* _DIRECTIONS_:
From the first line to the last, output the entries exactly.
═══ TASK DATA
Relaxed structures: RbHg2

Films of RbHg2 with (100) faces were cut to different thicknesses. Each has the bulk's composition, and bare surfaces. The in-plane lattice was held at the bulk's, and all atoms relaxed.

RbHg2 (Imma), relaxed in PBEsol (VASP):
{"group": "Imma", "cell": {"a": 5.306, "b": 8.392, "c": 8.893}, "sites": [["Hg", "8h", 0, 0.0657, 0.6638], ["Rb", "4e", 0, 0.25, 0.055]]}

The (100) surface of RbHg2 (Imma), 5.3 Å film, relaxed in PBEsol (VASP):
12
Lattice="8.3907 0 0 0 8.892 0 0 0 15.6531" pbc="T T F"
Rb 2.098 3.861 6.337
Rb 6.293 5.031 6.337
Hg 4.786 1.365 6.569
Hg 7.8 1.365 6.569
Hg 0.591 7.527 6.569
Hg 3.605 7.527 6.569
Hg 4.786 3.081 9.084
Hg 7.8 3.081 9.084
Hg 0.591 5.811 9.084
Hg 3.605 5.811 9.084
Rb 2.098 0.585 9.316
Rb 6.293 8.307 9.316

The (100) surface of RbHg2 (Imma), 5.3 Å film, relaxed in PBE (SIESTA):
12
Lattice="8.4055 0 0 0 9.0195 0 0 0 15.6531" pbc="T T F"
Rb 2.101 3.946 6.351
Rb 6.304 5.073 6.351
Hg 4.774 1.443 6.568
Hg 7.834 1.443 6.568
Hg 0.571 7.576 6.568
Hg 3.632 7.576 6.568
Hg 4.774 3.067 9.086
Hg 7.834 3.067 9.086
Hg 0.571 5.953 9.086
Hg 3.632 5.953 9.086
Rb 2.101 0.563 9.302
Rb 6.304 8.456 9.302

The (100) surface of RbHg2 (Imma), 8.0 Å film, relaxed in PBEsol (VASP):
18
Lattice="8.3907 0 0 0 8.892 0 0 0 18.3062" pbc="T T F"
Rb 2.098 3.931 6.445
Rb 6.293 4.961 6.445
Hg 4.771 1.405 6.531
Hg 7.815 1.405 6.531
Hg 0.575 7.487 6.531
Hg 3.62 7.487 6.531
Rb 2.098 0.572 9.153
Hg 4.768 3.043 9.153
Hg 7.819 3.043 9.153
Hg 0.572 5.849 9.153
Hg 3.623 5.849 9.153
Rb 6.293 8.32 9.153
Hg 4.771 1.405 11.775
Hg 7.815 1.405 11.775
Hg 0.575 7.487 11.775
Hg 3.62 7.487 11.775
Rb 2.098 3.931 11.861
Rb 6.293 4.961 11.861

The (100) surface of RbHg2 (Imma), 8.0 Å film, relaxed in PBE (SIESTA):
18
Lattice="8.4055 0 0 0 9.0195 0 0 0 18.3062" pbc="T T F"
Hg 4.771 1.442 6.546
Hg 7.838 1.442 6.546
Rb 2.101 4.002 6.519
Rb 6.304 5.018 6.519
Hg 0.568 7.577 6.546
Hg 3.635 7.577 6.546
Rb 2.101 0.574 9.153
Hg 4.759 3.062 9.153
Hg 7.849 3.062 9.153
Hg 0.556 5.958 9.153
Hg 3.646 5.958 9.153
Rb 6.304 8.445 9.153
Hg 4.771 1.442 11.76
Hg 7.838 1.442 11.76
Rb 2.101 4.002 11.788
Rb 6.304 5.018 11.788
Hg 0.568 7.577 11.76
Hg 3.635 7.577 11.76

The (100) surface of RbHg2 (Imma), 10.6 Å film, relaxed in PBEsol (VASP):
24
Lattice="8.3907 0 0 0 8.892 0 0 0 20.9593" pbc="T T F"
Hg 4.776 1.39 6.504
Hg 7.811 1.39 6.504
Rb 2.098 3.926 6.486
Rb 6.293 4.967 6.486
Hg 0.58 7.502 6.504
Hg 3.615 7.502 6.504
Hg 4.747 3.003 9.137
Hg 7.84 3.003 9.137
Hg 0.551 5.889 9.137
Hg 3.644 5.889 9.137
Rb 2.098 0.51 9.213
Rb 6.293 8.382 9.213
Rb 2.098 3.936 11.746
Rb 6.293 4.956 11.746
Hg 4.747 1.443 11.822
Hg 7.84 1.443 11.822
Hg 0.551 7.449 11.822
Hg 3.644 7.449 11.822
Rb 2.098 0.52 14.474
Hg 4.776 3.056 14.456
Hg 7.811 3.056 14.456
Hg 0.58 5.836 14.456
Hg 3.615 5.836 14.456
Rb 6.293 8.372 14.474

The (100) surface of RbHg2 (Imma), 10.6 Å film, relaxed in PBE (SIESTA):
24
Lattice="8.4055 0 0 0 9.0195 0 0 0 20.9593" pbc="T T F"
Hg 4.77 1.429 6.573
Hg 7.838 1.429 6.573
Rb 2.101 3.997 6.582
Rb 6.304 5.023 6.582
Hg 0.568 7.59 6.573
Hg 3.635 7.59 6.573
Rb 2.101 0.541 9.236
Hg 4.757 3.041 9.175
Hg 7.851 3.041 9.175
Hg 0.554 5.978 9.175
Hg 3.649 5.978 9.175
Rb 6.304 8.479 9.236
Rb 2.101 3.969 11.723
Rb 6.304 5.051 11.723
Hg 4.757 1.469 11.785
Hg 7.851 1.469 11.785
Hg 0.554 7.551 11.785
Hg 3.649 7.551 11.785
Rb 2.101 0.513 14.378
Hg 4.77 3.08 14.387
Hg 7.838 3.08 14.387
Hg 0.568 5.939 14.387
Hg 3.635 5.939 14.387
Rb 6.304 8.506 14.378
══════
* _SOLUTION BELOW_:
Relaxed structures: RbHg2

Films of RbHg2 with (100) faces were cut to different thicknesses. Each has the bulk's composition, and bare surfaces. The in-plane lattice was held at the bulk's, and all atoms relaxed.

RbHg2 (Imma), relaxed in PBEsol (VASP):
{"group": "Imma", "cell": {"a": 5.306, "b": 8.392, "c": 8.893}, "sites": [["Hg", "8h", 0, 0.0657, 0.6638], ["Rb", "4e", 0, 0.25, 0.055]]}

The (100) surface of RbHg2 (Imma), 5.3 Å film, relaxed in PBEsol (VASP):
12
Lattice="8.3907 0 0 0 8.892 0 0 0 15.6531" pbc="T T F"
Rb 2.098 3.861 6.337
Rb 6.293 5.031 6.337
Hg 4.786 1.365 6.569
Hg 7.8 1.365 6.569
Hg 0.591 7.527 6.569
Hg 3.605 7.527 6.569
Hg 4.786 3.081 9.084
Hg 7.8 3.081 9.084
Hg 0.591 5.811 9.084
Hg 3.605 5.811 9.084
Rb 2.098 0.585 9.316
Rb 6.293 8.307 9.316

The (100) surface of RbHg2 (Imma), 5.3 Å film, relaxed in PBE (SIESTA):
12
Lattice="8.4055 0 0 0 9.0195 0 0 0 15.6531" pbc="T T F"
Rb 2.101 3.946 6.351
Rb 6.304 5.073 6.351
Hg 4.774 1.443 6.568
Hg 7.834 1.443 6.568
Hg 0.571 7.576 6.568
Hg 3.632 7.576 6.568
Hg 4.774 3.067 9.086
Hg 7.834 3.067 9.086
Hg 0.571 5.953 9.086
Hg 3.632 5.953 9.086
Rb 2.101 0.563 9.302
Rb 6.304 8.456 9.302

The (100) surface of RbHg2 (Imma), 8.0 Å film, relaxed in PBEsol (VASP):
18
Lattice="8.3907 0 0 0 8.892 0 0 0 18.3062" pbc="T T F"
Rb 2.098 3.931 6.445
Rb 6.293 4.961 6.445
Hg 4.771 1.405 6.531
Hg 7.815 1.405 6.531
Hg 0.575 7.487 6.531
Hg 3.62 7.487 6.531
Rb 2.098 0.572 9.153
Hg 4.768 3.043 9.153
Hg 7.819 3.043 9.153
Hg 0.572 5.849 9.153
Hg 3.623 5.849 9.153
Rb 6.293 8.32 9.153
Hg 4.771 1.405 11.775
Hg 7.815 1.405 11.775
Hg 0.575 7.487 11.775
Hg 3.62 7.487 11.775
Rb 2.098 3.931 11.861
Rb 6.293 4.961 11.861

The (100) surface of RbHg2 (Imma), 8.0 Å film, relaxed in PBE (SIESTA):
18
Lattice="8.4055 0 0 0 9.0195 0 0 0 18.3062" pbc="T T F"
Hg 4.771 1.442 6.546
Hg 7.838 1.442 6.546
Rb 2.101 4.002 6.519
Rb 6.304 5.018 6.519
Hg 0.568 7.577 6.546
Hg 3.635 7.577 6.546
Rb 2.101 0.574 9.153
Hg 4.759 3.062 9.153
Hg 7.849 3.062 9.153
Hg 0.556 5.958 9.153
Hg 3.646 5.958 9.153
Rb 6.304 8.445 9.153
Hg 4.771 1.442 11.76
Hg 7.838 1.442 11.76
Rb 2.101 4.002 11.788
Rb 6.304 5.018 11.788
Hg 0.568 7.577 11.76
Hg 3.635 7.577 11.76

The (100) surface of RbHg2 (Imma), 10.6 Å film, relaxed in PBEsol (VASP):
24
Lattice="8.3907 0 0 0 8.892 0 0 0 20.9593" pbc="T T F"
Hg 4.776 1.39 6.504
Hg 7.811 1.39 6.504
Rb 2.098 3.926 6.486
Rb 6.293 4.967 6.486
Hg 0.58 7.502 6.504
Hg 3.615 7.502 6.504
Hg 4.747 3.003 9.137
Hg 7.84 3.003 9.137
Hg 0.551 5.889 9.137
Hg 3.644 5.889 9.137
Rb 2.098 0.51 9.213
Rb 6.293 8.382 9.213
Rb 2.098 3.936 11.746
Rb 6.293 4.956 11.746
Hg 4.747 1.443 11.822
Hg 7.84 1.443 11.822
Hg 0.551 7.449 11.822
Hg 3.644 7.449 11.822
Rb 2.098 0.52 14.474
Hg 4.776 3.056 14.456
Hg 7.811 3.056 14.456
Hg 0.58 5.836 14.456
Hg 3.615 5.836 14.456
Rb 6.293 8.372 14.474

The (100) surface of RbHg2 (Imma), 10.6 Å film, relaxed in PBE (SIESTA):
24
Lattice="8.4055 0 0 0 9.0195 0 0 0 20.9593" pbc="T T F"
Hg 4.77 1.429 6.573
Hg 7.838 1.429 6.573
Rb 2.101 3.997 6.582
Rb 6.304 5.023 6.582
Hg 0.568 7.59 6.573
Hg 3.635 7.59 6.573
Rb 2.101 0.541 9.236
Hg 4.757 3.041 9.175
Hg 7.851 3.041 9.175
Hg 0.554 5.978 9.175
Hg 3.649 5.978 9.175
Rb 6.304 8.479 9.236
Rb 2.101 3.969 11.723
Rb 6.304 5.051 11.723
Hg 4.757 1.469 11.785
Hg 7.851 1.469 11.785
Hg 0.554 7.551 11.785
Hg 3.649 7.551 11.785
Rb 2.101 0.513 14.378
Hg 4.77 3.08 14.387
Hg 7.838 3.08 14.387
Hg 0.568 5.939 14.387
Hg 3.635 5.939 14.387
Rb 6.304 8.506 14.378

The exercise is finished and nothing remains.